FNF and German-Kosovar Business Association stand up for women’s rights

The Friedrich Naumann Foundation for Freedom (FNF) in cooperation with the German-Kosovar Business Association (OEGJK/KDWV) recently published an analysis called “Challenges of Accessing the Labor Market – Middle-Aged Women in Kosovo”. Sustainably addressing these challenges requires a comprehensive approach that involves policy interventions, societal shifts in attitudes towards gender roles, investment in education and training, provision of support services for working parents, and promotion of women’s entrepreneurship and leadership opportunities.

The publication, drafted by experts Dr. Saxhide Mustafa and Shqipe Gjocaj, found that a lot of women in Kosovo face double discrimination, both in gender and in age. There are widespread discriminatory policies against women aged 40+, and in contrast favourable stereotypes about the young population. The study specifically elaborates on the challenges and barriers that middle-aged women face in the labour market.

During the presentation of the analysis, Agon Dobruna, Deputy Minister of Finance, Labour and Transfers, claimed that “the support of the Ministry has been targeted to support women in different dimensions, whether through support of family economies, inclusion in the labour market or support towards new entrepreneurship”. Dr. Minire Çitaku from the Friedrich Naumann Foundation for Freedom explained that the labour market for middle-aged women in Kosovo has had different developments in recent years. Overall, women in this age group have faced and still are facing very specific challenges in finding and keeping a job, although slight progress has been made.

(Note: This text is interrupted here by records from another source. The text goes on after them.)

DFT results

formula & space group & system & theory & remark & result \\
\hline
SiH$_{4}$ on H-covered Ru(0001) (θ_H = 1 ML, fcc hollows) & - & molecular adsorption, coverage 0.99 nm⁻² & r2SCAN+rVV10 & - & shortest nonbonded distance from Si of the adsorbed species to Ru of the substrate surface 4.30 angstrom; largest change in Si-H bond length on adsorption 0.002 angstrom \\
the reaction CH3CH2C* → CH3CHC* + H* on Mo(321) & - & - & optB88-vdW//rev-vdW-DF2 & the same calculation in rev-vdW-DF2 missed its lab check & barrier height from the adsorbed reactant to the transition state 0.28 eV \\
OH-terminated amorphous HfO$_{2}$ (6.7 OH nm⁻²) & - & MoCl5 adsorbed on a full inhibitor layer of 3-hexyne (bound by hexyne + H* → C6H11*; 2.5 per nm²), 1.19 nm² slab cell, gas phase at 10 Pa & transition-state theory on optB88-vdW//r2SCAN+rVV10 & not checked against measurements; one patch of a glass that a learned potential made; the adsorbed precursor is ionized, so this holds only at about one per cell; with estimated vibrations & log10(equilibrium coverage) of the molecularly adsorbed species at 400 °C, as a fraction of sites and with reactions neglected -6.0 \\
SiMe3(NEt2) adsorbed on dried amorphous SiO2, with strained, exposed Si and 1.4 free OH per nm² & - & molecular adsorption, coverage 0.69 nm⁻² & r2SCAN+rVV10 & one small patch, and a learned potential made the glass; the surface is metastable, as it has a lower form & net Bader charge of the adsorbate 0.09 e; ΔE$_{vac}$ on adsorption -1.21 eV \\
a-InGaZnO$_{4}$ model prepared by cooling at 3 K/ps & - & O atom (bonded to 1 In, 1 Ga and 1 Zn at 1.87 to 2.09 Å), pristine structure from quench run 5 & HSE06 on r2SCAN geometries & such values missed their lab check; a learned potential made the glass & ¹⁷O quadrupole coupling constant (C_Q) 3.04 MHz \\
gas-phase dissociation Ga(OEt)2 → Ga(OEt) + OEt & - & - & ωB97M-V//ωB97X-D3(BJ) & not checked against measurements; a structure keeps a stray imaginary mode & 0 K bond dissociation energy 1.38 eV \\
trimolybdenum silicide (Mo$_{3}$Si) & Pm$\bar{3}$n, No. 223 & P incorporated on the Si sublattice & r²SCAN & - & Ω$_{rel}$ (supercell size: 216 sites) -1.3 Å3; nearest defect atom–Mo distance 2.72 angstrom; Bader charge of the P defect atom -1.13 e \\
zirconia (ZrO$_{2}$) & Pca2$_{1}$, No. 29 & Si incorporated on the Zr sublattice & DD-RSH-CAM & this charge state isn't settled & d$_{min}$(Si–O), q = -2 1.73 angstrom; magnitude of the Si displacement from its lattice site for defect charge -2 0.56 angstrom \\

In some industries and professions, the involvement of women has increased significantly. For example, the education and health services sectors are two areas where middle-aged women have a significant presence. In these areas, there have been initiatives and policies aimed at increasing women’s participation in the workforce. However, although there has been progress, there are still major challenges: gender discrimination is a widespread problem in many countries, including Kosovo. Women may face lower pay compared to their male counterparts, and may be underrepresented in leadership positions.